John Boorman picked up the story of these characters in his later film, Queen and Country, jumping ahead for them about 12 years. Because he actually made the film 30 years later, none of the actors make the jump from one film to the other. Which means Billy is played by a different actor, as is the grandfather – gone is Ian Bannen. In the case of Bannen, the swapping out is a step-down – Bannen was terrific in Hope and Glory – but in the case of the actress playing a mother, she seems to be more on point. The only one that I’m undecided on whether the change is an improvement or detriment, is Dawn. In Hope and Glory, Dawn was played by Sammi Davis as a shrill, sex-mad girl. In Queen and Country she’s played Vanessa Kirby, who brings a more incestual vibe to the role that made me uncomfortable.
Anyway, 12 years after Hope and Glory, the family still live with the grandparents on Pharaoh Island. That is, all except Dawn, who has buggered off to Canada with the soldier who got her pregnant in the first film, where she’s had a second child with him.
At the top of the film, our boy Bill is conscripted for a two year stretch in the British army, which is just getting involved in the Korean war. Unfortunately, he is not sent off to be a regular fighting soldier, but winds up teaching typing to prospective army clerks with a friend of his, Percy (Caleb Landry Jones). Much of the film then involves their lives on a military base, butting up against army regulations, butting up against strict commanding officers (David Thewlis), and trying to get laid. Schemes are hatched and girls are wooed, and in the end Percy winds up in jail for stealing a clock – in the grand scheme, the clock is nothing special, even as some of the military men think it’s a huge thing – while Bill winds up in love with a nurse and back home to live with his parents.

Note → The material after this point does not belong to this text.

0.9919, 0.5399], ["Si", 0.3176, 0.6894, 0.6042], ["N", 0.5523, 0.1628, 0.5147], ["N", 0.002, 0.8155, 0.8156], ["N", 0.5831, 0.6841, 0.7595], ["B", 0.7834, 0.1291, 0.8118], ["O", 0.0937, 0.9401, 0.5801], ["N", 0.3348, 0.1128, 0.5279], ["O", 0.0123, 0.9285, 0.8921], ["Si", 0.1123, 0.0058, 0.9141], ["N", 0.9867, 0.9387, 0.5136], ["O", 0.2338, 0.5259, 0.5112], ["O", 0.3309, 0.5955, 0.8283], ["B", 0.0189, 0.7741, 0.7786], ["N", 0.446, 0.5401, 0.489], ["O", 0.6855, 0.7197, 0.4586], ["Si", 0.3333, 0.4767, 0.8006], ["O", 0.1236, 0.7269, 0.878], ["B", 0.7136, 0.1183, 0.9442], ["N", 0.6657, 0.0283, 0.5987], ["O", 0.1465, 0.2858, 0.9667], ["Si", 0.5089, 0.4751, 0.9558], ["B", 0.0526, 0.9936, 0.5465], ["N", 0.0358, 0.6881, 0.9433], ["O", 0.2679, 0.9141, 0.5422], ["N", 0.0817, 0.1043, 0.5264], ["N", 0.6207, 0.8089, 0.9512], ["O", 0.5427, 0.5716, 0.689], ["O", 0.0624, 0.4636, 0.654], ["Si", 0.5677, 0.0726, 0.7741], ["Si", 0.3931, 0.0669, 0.639], ["N", 0.216, 0.2942, 0.4906], ["O", 0.7863, 0.5386, 0.489], ["N", 0.3555, 0.3926, 0.444], ["Si", 0.7955, 0.9797, 0.6872], ["B", 0.7109, 0.9088, 0.6152], ["N", 0.658, 0.4088, 0.879], ["N", 0.5455, 0.3284, 0.9523], ["Si", 0.4708, 0.1115, 0.8659], ["B", 0.7662, 0.4217, 0.4851], ["Si", 0.4762, 0.6214, 0.7287], ["Si", 0.2172, 0.2321, 0.9271], ["Si", 0.5792, 0.6869, 0.5818], ["Si", 0.3314, 0.4208, 0.4969], ["N", 0.4841, 0.1109, 0.8148], ["O", 0.0464, 0.0669, 0.4532], ["N", 0.3365, 0.1817, 0.8622], ["B", 0.593, 0.1004, 0.4812], ["N", 0.6836, 0.6455, 0.8919], ["B", 0.4273, 0.1952, 0.5221], ["Si", 0.9211, 0.1863, 0.6558], ["Si", 0.6852, 0.6719, 0.9422], ["O", 0.2084, 0.7732, 0.5909], ["O", 0.2171, 0.5889, 0.9199], ["O", 0.3182, 0.1329, 0.9414], ["N", 0.8901, 0.7261, 0.8868], ["N", 0.5131, 0.1496, 0.7363], ["B", 0.9187, 0.4847, 0.5625], ["N", 0.4075, 0.761, 0.7258], ["O", 0.237, 0.3595, 0.7237], ["B", 0.9157, 0.6998, 0.9286], ["Si", 0.3204, 0.4922, 0.9209], ["O", 0.2393, 0.9489, 0.9014], ["B", 0.9784, 0.4411, 0.6826], ["O", 0.8251, 0.6793, 0.9555], ["O", 0.9356, 0.4508, 0.8081], ["O", 0.7414, 0.5194, 0.7689], ["N", 0.4276, 0.6806, 0.5677], ["O", 0.1211, 0.9996, 0.9646], ["N", 0.5168, 0.1522, 0.6481], ["Si", 0.6941, 0.4335, 0.6016], ["Si", 0.7324, 0.6667, 0.5019], ["O", 0.7072, 0.0879, 0.7835], ["Si", 0.2048, 0.4753, 0.6473], ["N", 0.8052, 0.8884, 0.6435], ["Si", 0.6604, 0.5672, 0.6614], ["Si", 0.6435, 0.1736, 0.6183], ["Si", 0.3689, 0.2082, 0.8111], ["O", 0.9483, 0.2974, 0.9073], ["Si", 0.5291, 0.0755, 0.6945], ["B", 0.0339, 0.0418, 0.4927], ["O", 0.4193, 0.988, 0.5987], ["B", 0.7125, 0.9032, 0.9508], ["O", 0.1967, 0.826, 0.6867], ["N", 0.8807, 0.3724, 0.9715], ["O", 0.6815, 0.1276, 0.4554], ["O", 0.8429, 0.2311, 0.8017], ["Si", 0.1758, 0.228, 0.6194], ["B", 0.7854, 0.6756, 0.8671], ["B", 0.4869, 0.8986, 0.4952], ["N", 0.6483, 0.1109, 0.9824], ["N", 0.6228, 0.5723, 0.6106], ["N", 0.8395, 0.3583, 0.4557], ["O", 0.0435, 0.2827, 0.7664], ["N", 0.5429, 0.5852, 0.8293], ["B", 0.4356, 0.6561, 0.8246], ["O", 0.0715, 0.713, 0.4997], ["O", 0.374, 0.7527, 0.6444], ["Si", 0.585, 0.5333, 0.8762], ["N", 0.6235, 0.3002, 0.5839], ["Si", 0.0065, 0.805, 0.864], ["Si", 0.3537, 0.9959, 0.9253], ["O", 0.2428, 0.3425, 0.6388], ["O", 0.844, 0.7428, 0.5173], ["O", 0.2666, 0.1206, 0.631]]}, "structure_after_r2scan": {"lattice_angstrom": [[11.361, 0.0, 0.0], [0.0, 11.361, 0.0], [0.0, 0.0, 33.11]], "sites_fractional": [["Ge", 0.9805, 0.9629, 0.4205], ["Ge", 0.2405, 0.2723, 0.4382], ["Ge", 0.9489, 0.4518, 0.4312], ["Ge", 0.344, 0.7975, 0.4316], ["Ge", 0.4699, 0.9674, 0.413], ["Ge", 0.7484, 0.2431, 0.4282], ["Ge", 0.4619, 0.496, 0.4369], ["Ge", 0.7766, 0.7686, 0.4215], ["Ge", 0.1066, 0.3642, 0.3883], ["Ge", 0.3578, 0.1339, 0.3887], ["Ge", 0.1444, 0.8605, 0.3895], ["Ge", 0.3787, 0.6288, 0.386], ["Ge", 0.6114, 0.3751, 0.3908], ["Ge", 0.8713, 0.1177, 0.3838], ["Ge", 0.6347, 0.876, 0.3798], ["Ge", 0.8725, 0.6098, 0.3855], ["Ge", 0.997, 0.2435, 0.3422], ["Ge", 0.2467, 0.9986, 0.344], ["Ge", 0.0055, 0.742, 0.346], ["Ge", 0.2413, 0.4982, 0.3467], ["Ge", 0.4937, 0.2503, 0.3456], ["Ge", 0.7503, 0.0038, 0.3396], ["Ge", 0.5029, 0.7471, 0.3415], ["Ge", 0.7405, 0.4931, 0.3442], ["Ge", 0.125, 0.125, 0.3002], ["Ge", 0.375, 0.375, 0.3002], ["Ge", 0.125, 0.625, 0.3002], ["Ge", 0.375, 0.875, 0.3002], ["Ge", 0.625, 0.125, 0.3002], ["Ge", 0.875, 0.375, 0.3002], ["Ge", 0.625, 0.625, 0.3002], ["Ge", 0.875, 0.875, 0.3002], ["Ge", 0.0, 0.0, 0.2573], ["Ge", 0.25, 0.25, 0.2573], ["Ge", 0.0, 0.5, 0.2573], ["Ge", 0.25, 0.75, 0.2573], ["Ge", 0.5, 0.0, 0.2573], ["Ge", 0.75, 0.25, 0.2573], ["Ge", 0.5, 0.5, 0.2573], ["Ge", 0.75, 0.75, 0.2573], ["Ge", 0.125, 0.375, 0.2144], ["Ge", 0.375, 0.125, 0.2144], ["Ge", 0.125, 0.875, 0.2144], ["Ge", 0.375, 0.625, 0.2144], ["Ge", 0.625, 0.375, 0.2144], ["Ge", 0.875, 0.125, 0.2144], ["Ge", 0.625, 0.875, 0.2144], ["Ge", 0.875, 0.625, 0.2144], ["Ge", 0.0, 0.25, 0.1716], ["Ge", 0.25, 0.0, 0.1716], ["Ge", 0.0, 0.75, 0.1716], ["Ge", 0.25, 0.5, 0.1716], ["Ge", 0.5, 0.25, 0.1716], ["Ge", 0.75, 0.0, 0.1716], ["Ge", 0.5, 0.75, 0.1716], ["Ge", 0.75, 0.5, 0.1716], ["Ge", 0.125, 0.125, 0.1287], ["Ge", 0.375, 0.375, 0.1287], ["Ge", 0.125, 0.625, 0.1287], ["Ge", 0.375, 0.875, 0.1287], ["Ge", 0.625, 0.125, 0.1287], ["Ge", 0.875, 0.375, 0.1287], ["Ge", 0.625, 0.625, 0.1287], ["Ge", 0.875, 0.875, 0.1287], ["Ge", 0.0048, 0.9952, 0.084], ["Ge", 0.2496, 0.2519, 0.0845], ["Ge", 0.9913, 0.5081, 0.0882], ["Ge", 0.2547, 0.751, 0.0875], ["Ge", 0.4814, 0.0151, 0.087], ["Ge", 0.7621, 0.243, 0.0866], ["Ge", 0.5015, 0.5043, 0.0843], ["Ge", 0.7501, 0.7476, 0.0833], ["Ge", 0.1318, 0.3987, 0.0488], ["Ge", 0.3637, 0.1329, 0.0349], ["Ge", 0.1183, 0.8491, 0.0422], ["Ge", 0.398, 0.6592, 0.042], ["Ge", 0.6295, 0.3644, 0.0475], ["Ge", 0.9041, 0.1397, 0.0398], ["Ge",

Unlike Hope and Glory, the war in Queen and Country is not right on the doorstep – it’s literally around the globe from them – making it even less of a danger than before. As before, the film likes to pick at the absurdity of life, particularly the strict Sergeant-Major (David Thewlis), but is just as sure to let us see some of the drama under it as well. In all, it was a nice little continuation of the story from the other film.
That said, as in Hope and Glory, the music of Queen and Country the weak part – too often it was disgustingly on the nose and really distracted. Still, it was nice to see what became of the characters after a dozen years, though it certainly helped my understanding of the film to have watched Hope and Glory the night before.
I’ve found myself reading a bunch of generational-spanning books lately, charting a long course of time for specific family or people. The Amateur Marriage by Anne Tyler and Some Luck, Early Warning, and Golden Years by Jane Smiley, on top of having read The Rabbit Angstrom Books and the Henry Bech books by John Updike. In retrospect, it seemed pretty damned natural to go from them to the thematically on-point duo of Hope and Glory and Queen and Country.
See the rest of the Also Rans Project here.
 No surprise that the concept of American exceptionalism means American’s were taught World War II began on December 7, 1941, when in reality the war in Europe had been going on for two years by that point. It’s pretty typical of us to believe nothing happens until the United States turns up for it.
 For much of the film, Jones was fairly normal as Percy, shedding off the usual tics you get from him. But never fear, eventually they let him weird out like they always do and he goes for it, like you expect he will.